Roots of U.S. Intervention in Central America
The U.S. invasion of Panama and its continuing involvement in El Salvador, Nicaragua, Guatemala and Honduras are deeply rooted in our foreign policy. Chomsky traces the systematic pattern of U.S. intervention which he contends has promoted and served two goals: making the region safe for U.S. investment and thwarting independent development. The political, social and human consequences of these policies have been disastrous for the people of Central America and ultimately for the U.S. This program is a valuable tool for understanding our present and future relationship with Central America.
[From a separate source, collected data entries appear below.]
Surrogate-model predictions

Calculations on bismuth interstitial migration in β-Si₃N₄ (-1 charge state) with ML-HSE06 yield a migration barrier of 0.3 eV. Calculations on C migration by the vacancy mechanism in In2O3 (space group Ia-3) (bixbyite, on O's site, paired with a vacancy of O, charge 0) with ML-predicted r2SCAN yield a migration barrier of 1.93 eV. With surrogate r2SCAN, we obtain for titanium interstitial migration in monoclinic HfO₂ (+3 charge state) a migration barrier of 2.64 eV. Calculations on Br migration by the vacancy mechanism in CoSi2 (space group Fm-3m) (fluorite-type, on Co's site, paired with a vacancy of Co) with ML-r2SCAN yield a migration barrier of 2.72 eV. Calculations on arsenic interstitial migration in zircon-type HfSiO₄ (neutral) with ML-estimated r2SCAN yield a migration barrier of 0.55 eV. Calculations on vacancy-assisted diffusion of substitutional arsenic on selenium sites in zinc-blende ZnSe (+1 charge state) with ML-predicted HSE06 yield a migration barrier of 1.64 eV. Calculations on boron interstitial migration in wurtzite ZnO (-1 charge state) with surrogate r2SCAN yield a migration barrier of 1.38 eV. Calculations on P migration by the interstitial mechanism in Cu2O (space group Pn-3m) (cuprite, charge +5) with surrogate r2SCAN yield a migration barrier of 1.67 eV. With ML-predicted r2SCAN, we obtain for vacancy-assisted diffusion of substitutional germanium on beryllium sites in wurtzite BeO (neutral) a migration barrier of 2.32 eV. With ML-predicted HSE06, we obtain for cobalt interstitial migration in zinc-blende CdTe (+1 charge state) a migration barrier of 0.51 eV. With ML-estimated r2SCAN, we obtain for cobalt interstitial migration in α-quartz GeO₂ (neutral) a migration barrier of 0.42 eV. Calculations on vacancy-assisted diffusion of substitutional strontium on boron sites in zinc-blende BN (-4 charge state) with estimated r2SCAN yield a migration barrier of 3.74 eV. With estimated r2SCAN, we obtain for iron interstitial migration in ordered zinc-blende SiGe (+3 charge state) a migration barrier of 0.88 eV. Calculations on tungsten interstitial migration in rhombohedral AlLaO₃ (+4 charge state) with surrogate HSE06 yield a migration barrier of 3.23 eV. With ML-estimated r2SCAN, we obtain for selenium interstitial migration in hexagonal La₂O₃ (+2 charge state) a migration barrier of 1.29 eV. With ML-r2SCAN, we obtain for strontium interstitial migration in tetragonal ZrO₂ (+2 charge state) a migration barrier of 2 eV. Calculations on Ga migration by the interstitial mechanism in MgO (space group Fm-3m) (rock-salt, charge -1) with estimated r2SCAN yield a migration barrier of 0.82 eV. With surrogate HSE06, we obtain for arsenic interstitial migration in corundum Al₂O₃ (+1 charge state) a migration barrier of 2.18 eV. Calculations on sulfur interstitial migration in tetragonal SnO (neutral) with ML-predicted HSE06 yield a migration barrier of 0.89 eV. With surrogate r2SCAN, we obtain for vacancy-assisted diffusion of substitutional phosphorus on tungsten sites in bcc W a migration barrier of 1.87 eV. Calculations on germanium interstitial migration in zircon-type ZrSiO₄ (neutral) with ML-estimated r2SCAN yield a migration barrier of 0.4 eV. With ML-estimated r2SCAN, we obtain for magnesium interstitial migration in wurtzite AlN (neutral) a migration barrier of 1.45 eV. With estimated r2SCAN, we obtain for vacancy-assisted diffusion of substitutional tin on zinc sites in zinc-blende ZnTe (neutral) a migration barrier of 1.5 eV. With surrogate r2SCAN, we obtain for vacancy-assisted diffusion of substitutional hafnium on zinc sites in zinc-blende ZnS (-2 charge state) a migration barrier of 1.7 eV.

Estimates for ideal, clean interfaces

{"compound": "Ce(001)/M′-fergusonite-structured YTaO₄(1̄11) interface", "method": "estimated r²SCAN+rVV10", "remark": "this method failed a lab check: a work of adhesion's change between two substrates", "work of interfacial separation per unit area [J m-2]": 1.47}
{"compound": "P4/mmm PdHg(110)/Fm3̄m Pb(111)", "method": "estimated r²SCAN+rVV10", "interface separation energy [J m-2]": 1.5}
{"compound": "P4₂/mnm RuO₂(100)/P6₃mc BeO(112̄0)", "method": "estimated r²SCAN+rVV10", "remark": "this method failed a lab check: work of separation", "interface separation energy [J m-2]": 0.4}
{"compound": "R-3m LiPb(10-11) on I4/mcm Ta2Si(101)", "method": "estimated r²SCAN+rVV10", "interface separation energy [J m-2]": 2.03}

README: all listed values are machine-learned estimates of what the stated method would give and should not be cited as calculations or measurements. Some random noise has been added.

ML-predicted HSE06 puts the pair binding energy (neutral charge states, negative if unbound) for S on the Ge sublattice directly beside Au on the Ge sublattice in Ge (Fd-3m) at 1.55 eV.
ML-predicted r2SCAN puts the interface segregation energy (lowest-energy interface site minus semiconductor bulk site) for a single B interstitial at the Rh2Si (Co2Si type)/SiGe(001) interface (remark: an idealized interface) at about -3.40 eV.
Next is a cluster of one As and one Zn substituted next to a vacancy in silicon, where ML-predicted HSE06 puts the full dissociation energy (cost of separating the cluster into a vacancy and individual dopants, all neutral) at 3.7 eV.
Next is F at an interstitial site adjacent to an interstitial vanadium atom in SrTiO3, where ML-predicted HSE06 puts the binding energy (drop in energy from two distant neutral defects to one neutral pair) at about 3.6 eV.
Density functional theory with ML-predicted HSE06 puts the pairwise binding energy for Si containing a single C interstitial and substitutional Mg as nearest neighbours (remark: all defects neutral) at about 2.6 eV.
Estimated by a model fitted to DFT

| crystal | functional | remark | ideal work of separation (W_sep) [J/m²] |
|---|---|---|---|
| Fm-3m Au(111) on Cmc21 K2Se3(100) | ML-estimated r²SCAN+rVV10 | this method failed a lab check: work of separation | 0.84 |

The following values are all machine-learning estimates of the named functional's results, rather than calculations or measurements. Some random noise has been added.

Within estimated HSE06 hybrid DFT, the E$_b$ (neutral pair from neutral constituents, isolated defects minus complex) for the vacancy–tantalum complex (V$_{\mathrm{Si}}$–Ta$_{\mathrm{Si}}$) in hafnon (hafnium silicate) comes to 3.21 eV.
For the Sb-B pair (Sb_Se–B_i) in ZnSe, estimated HSE06 hybrid DFT gives the pair binding energy for neutral defects (energy cost of separating the pair) as 2.5 eV.
Modelling a vacancy–manganese defect pair (V_Hf–Mn_Si) in zircon-type hafnium orthosilicate with estimated HSE06 hybrid DFT, one finds that the complex binding energy (neutral pair from neutral constituents, positive if bound) is about 3.10 eV.
[estimated HSE06 hybrid DFT] The binding energy of the complex for neutral pair from neutral constituents (positive if bound) for a Sb–Te defect pair (Sb_N–Te_N) in β-trisilicon tetranitride is 0.76 eV.
Our estimated HSE06 hybrid DFT estimate of the binding energy Eb (> 0 is attractive) for neutral defects for a Hf interstitial neighboring O-site Sb (Hf_i–Sb_O) in A-La2O3 is 3.25 eV.
Method: estimated HSE06 hybrid DFT; property: complex binding energy (positive means attraction) for neutral pair from neutral constituents; structure: Te on O's site next to interstitial B in rutile TiO2 (P42/mnm); value: about -1.7 eV.

Surrogate-model predictions

Within estimated HSE06 hybrid DFT, vacancy-mediated molybdenum diffusion on the carbon sublattice in SiC in P63mc (4H, 1- charge state) is found to have a migration barrier of 4.23 eV. Within estimated HSE06 hybrid DFT, Nb on Al's site next to interstitial O in wurtzite AlN in P63mc (remark: shallow levels aren't counted) is found to have a (2+/0) thermodynamic transition level above the valence band edge of 1.74 eV. Sr on Hf's site next to interstitial Cr in monoclinic HfO2 in P21/c was studied in ML-predicted HSE06 hybrid DFT, where its binding energy (Sr_Hf^2- + Cr_i^3+ → (Sr_Hf-Cr_i)^+, positive means attraction) equals 1.94 eV. The C_O–Cr_i center in HfZrO4 in Pc (ordered arrangement of the alloy atoms) was studied in surrogate HSE06 hybrid DFT, where its binding energy (neutral pair from neutral constituents, positive means attraction) equals 2.84 eV. The Hf_Zr–W_Zr center in monoclinic ZrO2 was studied in ML-predicted HSE06 hybrid DFT, where its binding energy (Hf_Zr^0 + W_Zr^- → (Hf_Zr-W_Zr)^-, positive means attraction) equals -0.02 eV. Within estimated HSE06 hybrid DFT, the Cd_In–Ga_P center in InP (remark: shallow levels aren't counted) is found to have a (+/0) thermodynamic transition level above the valence band edge of 0.43 eV. The Be_Zn–Re_In center in InGaZnO4 in P2/m (ordered arrangement of the alloy atoms) was studied in ML-estimated HSE06 hybrid DFT (remark: shallow levels aren't counted), where its (2+/+) thermodynamic transition level above the valence band edge equals 2.22 eV. Within estimated HSE06 hybrid DFT, F on O's site next to interstitial N in alpha-Al2O3 in R-3c (remark: shallow levels aren't counted) is found to have a (3+/2+) thermodynamic transition level above the valence band edge of 1.09 eV. Within surrogate HSE06 hybrid DFT, the Sb_Y–Si_O center in cubic Y2O3 in Ia-3 (remark: shallow levels aren't counted) is found to have a (6+/4+) thermodynamic transition level above the valence band edge of 1.85 eV. Se on O's site next to a vacancy of O in bixbyite In2O3 in Ia-3 was studied in ML-estimated HSE06 hybrid DFT, where its binding energy (Se_O^4+ + V_O^2+ → (Se_O-V_O)^6+, positive means attraction) equals -1.74 eV. The In_Ga–Mn_Ga center in beta-Ga2O3 was studied in surrogate HSE06 hybrid DFT (remark: shallow levels aren't counted), where its (2+/+) thermodynamic transition level above the valence band edge equals 0.53 eV. Within ML-HSE06 hybrid DFT, the W_Ti–H_i center in anatase TiO2 in I41/amd is found to have a binding energy (W_Ti^2+ + H_i^+ → (W_Ti-H_i)^3+, positive means attraction) of -0.11 eV.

Calculated results with some random noise added

Task: estimate the approximate r2SCAN result for interstitially diffusing Cr, q = +3 in CaF2 (space group Fm-3m) (fluorite-type, unpaired electrons: 3).
Answer: migration energy (in all three dimensions) 1.99 eV

Task: estimate the approximate HSE06 result for the N_O-Y_Hf pair in HfZrO4 (space group Pc) (an ordered alloy) (remark: the host may rearrange around N_O–Y_Hf(+4); N_O–Y_Hf(+4) may not be converged; the host may rearrange around N_O(+5); N_O(+5) may not be converged).
Answer: complex binding energy for total charge +4 0.86 eV

Task: estimate the approximate HSE06 result for N in place of one O atom paired with a H_i interstitial in polar orthorhombic HfO2.
Answer: binding energy at E_F = mid-gap 0.91 eV

Q: What does approximate HSE06 give for substitutional S on the N site next to a vacancy left by a missing N atom in wurtzite AlN?
A: The +1/0 thermodynamic level (from VBM) is 4.44 eV.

These calculated values have been blurred a little, so none is exact.

[approximate r2SCAN] The lowest energy found relative to the nearest pair (charge -3, 4.61 Å apart) for a defect pair of a lithium-on-zinc substitution and the zinc vacancy in Ga1 In1 O4 Zn1 (P2/m, ordered mixed crystal) is about -0.25 eV.
Within the approximate r2SCAN approximation, the lowest energy found relative to the nearest pair (charge -3, 4.47 Å apart) for a defect pair of a nitrogen-on-oxygen substitution and a strontium-on-zirconium substitution in monoclinic ZrO<sub>2</sub> takes the value -0.4 eV.
The approximate r2SCAN value of the lowest energy found relative to the nearest pair (charge +3, 4.64 Å apart) for a defect pair of a hafnium-on-lanthanum substitution and the oxygen vacancy in hexagonal La<sub>2</sub>O<sub>3</sub> (P-3m1) is 0.98 eV.
What does approximate r2SCAN give for the lowest energy found relative to the nearest pair (charge -3, 4.56 Å apart) of a defect pair of a calcium-on-zirconium substitution and a lanthanum-on-zirconium substitution in monoclinic ZrO<sub>2</sub>? about 0.0 eV.
What does approximate r2SCAN give for the lowest energy found relative to the nearest pair (charge -1, 3.55 Å apart) of a defect pair of a chlorine-on-oxygen substitution and a lithium-on-gallium substitution in monoclinic Ga<sub>2</sub>O<sub>3</sub>? about 1.25 eV.
Method: approximate r2SCAN; property: lowest energy found relative to the nearest pair (charge +1, 4.52 Å apart); structure: a defect pair of substitutional indium and substitutional sulfur in diamond cubic Si (Fd-3m); value: 1.1 eV.
In the case of a defect pair of substitutional carbon and a single vacancy in Si-I, the lowest energy found relative to the nearest pair (charge 0, 3.85 Å apart) from approximate r2SCAN is about 0.1 eV.
For B on Si's site next to a vacancy of O in Si2N2O (Cmc21), the approximate r2SCAN lowest energy found relative to the nearest pair (charge +1, 3.69 Å apart) is 2.84 eV.
Note on a defect pair of a germanium-on-gallium substitution and a phosphorus-on-nitrogen substitution in hexagonal GaN: lowest energy found relative to the nearest pair (charge +1, 3.74 Å apart) with approximate r2SCAN is about 0.00 eV.
For N on O's site next to S on O's site in beta-Ga2O3 (C2/m), the lowest energy found relative to the nearest pair (charge -1, 4.41 Å apart) at the approximate r2SCAN level of theory is about 0.12 eV.
Approximate r2SCAN lowest energy found relative to the nearest pair (charge 0, 4.77 Å apart) for a defect pair of a carbon-on-oxygen substitution and a tungsten-on-hafnium substitution in baddeleyite-type HfO<sub>2</sub> (remark: C_O–W_Hf can rearrange into a lower defect): about 3.74 eV.
Machine-learning estimates, not calculations

[ML-predicted HSE06] alpha-quartz germania, scandium–vacancy complex (ScGe–VGe) (remark: shallow levels aren't counted): (2-/-) CTL above the VBM = 3.98 eV
[ML-HSE06] theta-aluminum oxide, carbon–lithium complex (C_O–Li_i) (remark: shallow levels aren't counted): (4+/5+) CTL above the VBM = 0.82 eV
[ML-estimated HSE06] monoclinic hafnia (#14), barium–tellurium complex (BaHf–TeO) (remark: shallow levels aren't counted): (2+/4+) CTL above the VBM = 1.47 eV
[surrogate HSE06] wurtzite gallium nitride (#186), carbon–nitrogen complex (C_N–N_i) (remark: shallow levels aren't counted): (-/0) CTL above the VBM = 2.98 eV
[ML-estimated HSE06] diamond cubic Si (Fd-3m), Se on Si's site next to interstitial Fe (remark: shallow levels aren't counted): (0/+) CTL above the VBM = 0.76 eV
[estimated HSE06] quartz (silica) (#154), sulfur–nitrogen complex (S_O–N_i) (remark: shallow levels aren't counted): (2+/3+) CTL above the VBM = 0.1 eV
[ML-HSE06] monoclinic HZO (HfZrO4) (#7), tungsten–sodium complex (W_Hf–Na_i), ordered alloy (remark: shallow levels aren't counted): (0/+) CTL above the VBM = 4.5 eV
[surrogate HSE06] 4H-silicon carbide, indium–scandium complex (InC–ScSi) (remark: shallow levels aren't counted): (2-/-) CTL above the VBM = 2.45 eV
[ML-predicted HSE06] cubic yttria, tellurium–yttrium complex (TeO–YO) (remark: shallow levels aren't counted): (2-/-) CTL above the VBM = 5.53 eV
[estimated HSE06] beta-Ga2O3 (C2/m), K on Ga's site next to interstitial K (remark: shallow levels aren't counted): (0/+) CTL above the VBM = 1.11 eV
[ML-predicted HSE06] m-zirconium dioxide, nitrogen at the oxygen position next to the vanadium interstitial (remark: shallow levels aren't counted): (4+/5+) CTL above the VBM = 1.06 eV
[ML-HSE06] cubic diamond (carbon), sulfur–sodium complex (S_C–Na_i) (remark: shallow levels aren't counted): (2+/3+) CTL above the VBM = 0.88 eV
Estimated by a model fitted to DFT

Q: What does surrogate r2SCAN+rVV10 give for hexagonal NbN(10-10) covered by Zr2Ni(211)?
A: The work of separation per unit area is 4.06 J/m2.

Q: What does surrogate r2SCAN+rVV10 give for AgAlTe2(101) covered by Ag3PS4(100)?
A: The work of separation per unit area is 0.7 J/m2.

Q: What does surrogate r2SCAN+rVV10 give for Ta2C(01-11) covered by TaB2(10-11)?
A: The work of separation per unit area is 4.01 J/m2.

Q: What does surrogate r2SCAN+rVV10 give for Ba2HfS4(001) covered by VP(10-10) (remark: this method failed a lab check: work of separation)?
A: The work of separation per unit area is 0.5 J/m2.

Q: What does surrogate r2SCAN+rVV10 give for P-3m1 PtSe2(0001) on I4/mcm RbN3(100) (remark: this method failed a lab check: work of separation)?
A: The work of separation per unit area is 0.26 J/m2.

Q: What does surrogate r2SCAN+rVV10 give for PbS(110) covered by MgSc2S4(110)?
A: The work of separation per unit area is 0.65 J/m2.

Q: What does surrogate r2SCAN+rVV10 give for ZrS2(0001) covered by InTe(111) (remark: this method failed a lab check: work of separation)?
A: The work of separation per unit area is 0.42 J/m2.

Task: estimate the surrogate r2SCAN+rVV10 result for I41/amd WB(001) on P42/mnm Ti2N(110).
Answer: work of separation per unit area 4.44 J/m2

Task: estimate the surrogate r2SCAN+rVV10 result for LiPd(0001) covered by TaSi2(0001).
Answer: work of separation per unit area 3.79 J/m2

Q: What does surrogate r2SCAN+rVV10 give for Cmc21 Ag5SbS4(110) on Fm-3m LiCl(100)?
A: The work of separation per unit area is 0.2 J/m2.

Task: estimate the surrogate r2SCAN+rVV10 result for P63/mmc Ti2AlC(0001) on P6/mmm SrAg5(10-10).
Answer: work of separation per unit area 2.82 J/m2

Task: estimate the surrogate r2SCAN+rVV10 result for cubic CdSe(110) covered by NbP(001) (remark: this method failed a lab check: work of separation).
Answer: work of separation per unit area 2.09 J/m2

Task: estimate the surrogate r2SCAN+rVV10 result for Zn(0001) on BaO-ended BaSnO3(001) (cubic perovskite structure) (remark: this method failed a lab check: a work of adhesion's change between two substrates).
Answer: interface separation energy 0.86 J/m2

Q: What does surrogate r2SCAN+rVV10 give for hexagonal Co(10-11) covered by ZrH2(101)?
A: The work of separation per unit area is 3.08 J/m2.

Q: What does surrogate r2SCAN+rVV10 give for Fm-3m Ir(110) on Fm-3m Cu(111)?
A: The work of separation per unit area is 4.32 J/m2.

Task: estimate the surrogate r2SCAN+rVV10 result for the interface between CuAu(101) and Ga-terminated Ti2GaC(0001) (remark: this method has passed no lab check, and failed one on pairs that react).
Answer: interface separation energy 2.65 J/m2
Surrogate-model predictions

Zr on the Hf sublattice and Cd occupying one Hf site on neighbouring sites in monoclinic HfO2 was studied in ML-estimated HSE06, where its energy released by the reaction Cd_Hf(0) + Zr_Hf(0) → Cd_Hf–Zr_Hf(0) equals 0.07 eV.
Estimated by a model fitted to DFT

{"formula": "SiC", "sg": "F-43m", "case": "arsenic migration by the vacancy mechanism, 3C, on Si's site, paired with a vacancy of Si, charge +2", "xc": "estimated r2SCAN", "energy barrier for diffusion (excluding formation) [eV]": 6.44}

Estimated by a model fitted to DFT

{"compound": "thallium (0001)/Ti5Te4 (110) junction", "method": "ML-predicted r2SCAN+rVV10", "interfacial work of separation [J/m2]": 0.62}
{"compound": "LaGa2 (0001)/tantalum digermanide (0001) junction", "method": "ML-predicted r2SCAN+rVV10", "interfacial work of separation [J/m2]": 2.64}
{"compound": "Pa-3 PdAs2(110) on Fm-3m SnF3(110)", "method": "ML-predicted r2SCAN+rVV10", "remark": "this method failed a lab check: work of separation", "interfacial work of separation [J/m2]": 0.55}
{"compound": "scandium digermanide (010)/barium calcium tungstate (001) junction", "method": "ML-predicted r2SCAN+rVV10", "remark": "this method failed a lab check: work of separation", "interfacial work of separation [J/m2]": 1.54}
{"compound": "iridium oxide (110)/samarium (0001) junction", "method": "ML-predicted r2SCAN+rVV10", "interfacial work of separation [J/m2]": 5.42}
{"compound": "chromium aluminum carbide (0001)/titanium trialuminide (001) junction", "method": "ML-predicted r2SCAN+rVV10", "interfacial work of separation [J/m2]": 4.74}
{"compound": "chromium (110) bonded to O-terminated PtCoO2 (0001)", "method": "ML-predicted r2SCAN+rVV10", "remark": "this method has passed no lab check, and failed one on pairs that react", "interfacial work of separation [J/m2]": 4.62}
{"compound": "LiTl (110)/dysprosium dihydride (110) junction", "method": "ML-predicted r2SCAN+rVV10", "interfacial work of separation [J/m2]": 1.02}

Surrogate-model predictions

We ran ML-DFT-HSE06 on N on C's site next to Zn on Si's site in 3C-SiC [F-43m] and found that its E_bind (energy released on pairing) for (N_{C}-Zn_{Si})× from N_{C}• + Zn_{Si}′ is 1.31 eV.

To the reader: each result here is what a machine-learned model estimates the named functional would give, not a calculation or measurement. Some random noise has been added.

With exchange and correlation described by ML-estimated r2SCAN+rVV10, the relaxed film-substrate work of separation for the Cu(111)-on-rutile-type MgF2(100) interface carrying a sheet density of 4.8e14 S atoms per cm² (remark: this method failed a lab check: a work of adhesion's change between two substrates) is 0.3 J/m2.
With exchange and correlation described by ML-estimated r2SCAN+rVV10, the relaxed work of separation for CoAl(110) on Mo-ended Mo3Si(001) (A15 structure) with Cl impurities at 7.0e14 cm⁻² where the two meet (remark: this method has passed no lab check, and failed one on pairs that react) is about 0.8 J/m².
The relaxed interfacial work of separation that ML-estimated r2SCAN assigns to the Ni(001)/TiN(001) (rock salt structure) interface with 1/2 ML of Mn (remark: not checked against measurements) is about 2.8 J/m2.
With ML-estimated r2SCAN, the film-substrate work of separation (including relaxation, with the impurity remaining on the surface where it is more stable) for MoN-ended MoN(11-20) (δ-MoN structure) covered first with Zr at 9.9 atoms per nm² and then with Au(111) (remark: not checked against measurements) is about 3.2 J/m².
Estimated relaxed separation work for Ag(001)/TiSi2(111) (C49 structure) with 6.8e14 B atoms per square centimetre between film and substrate (remark: not checked against measurements) (ML-estimated r2SCAN): 1.5 J/m².
For Sc(0001) on W2C(111) (ζ-Fe2N structure) with 1.14 ML of O trapped beneath the film (remark: this method has passed no lab check, and failed one on pairs that react), ML-estimated r2SCAN+rVV10 gives the work of separation as 2.20 J/m2.
Using ML-estimated r2SCAN, we find that the relaxed work of adhesion for the interface between K(110) and LaB6(111) (calcium hexaboride structure) containing 9.4e14 Zr atoms per square centimetre (remark: not checked against measurements) is 0.8 J/m2.
Surrogate-model predictions

surrogate r²SCAN+rVV10 predicts that I-4 Zr3Te(101) on R-3m Al4C3(0001) (remark: this method failed a lab check: work of separation) has an ideal work of separation of 1.51 J/m2. surrogate r²SCAN+rVV10 predicts that Ta4AlC3(0001) on a Si(100) substrate (remark: this method failed a lab check: work of separation) has an ideal work of separation of 3.86 J/m2. surrogate r²SCAN+rVV10 predicts that AuSn(10-11) on an Y5Ge3(10-10) substrate has an ideal work of separation of 2.73 J/m2. surrogate r²SCAN+rVV10 predicts that Fm-3m Al(110) on Fd-3m Ge(111) (remark: this method failed a lab check: work of separation) has an ideal work of separation of 1.72 J/m2.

Noam Chomsky, by any measure, has led a most extraordinary life. In one index he is ranked as the eighth most cited person in history, right up there with Aristotle, Shakespeare, Marx, Plato and Freud. His contributions to modern linguistics are legendary. In addition to his pioneering work in that field, he has been a leading voice for peace and social justice for many decades. Chris Hedges says he is “America’s greatest intellectual” who “makes the powerful, as well as their liberal apologists, deeply uncomfortable.” The New Statesman calls him “the conscience of the American people.” He is Professor Emeritus in the Department of Linguistics and Philosophy at MIT and Laureate Professor of Linguistics and Haury Chair in the Program in Environment and Social Justice at the University of Arizona. At 93, he is still active; writing and giving interviews to the media all over the world. He is the author of scores of books, his latest are Consequences of Capitalism, Chronicles of Dissent and Notes on Resistance.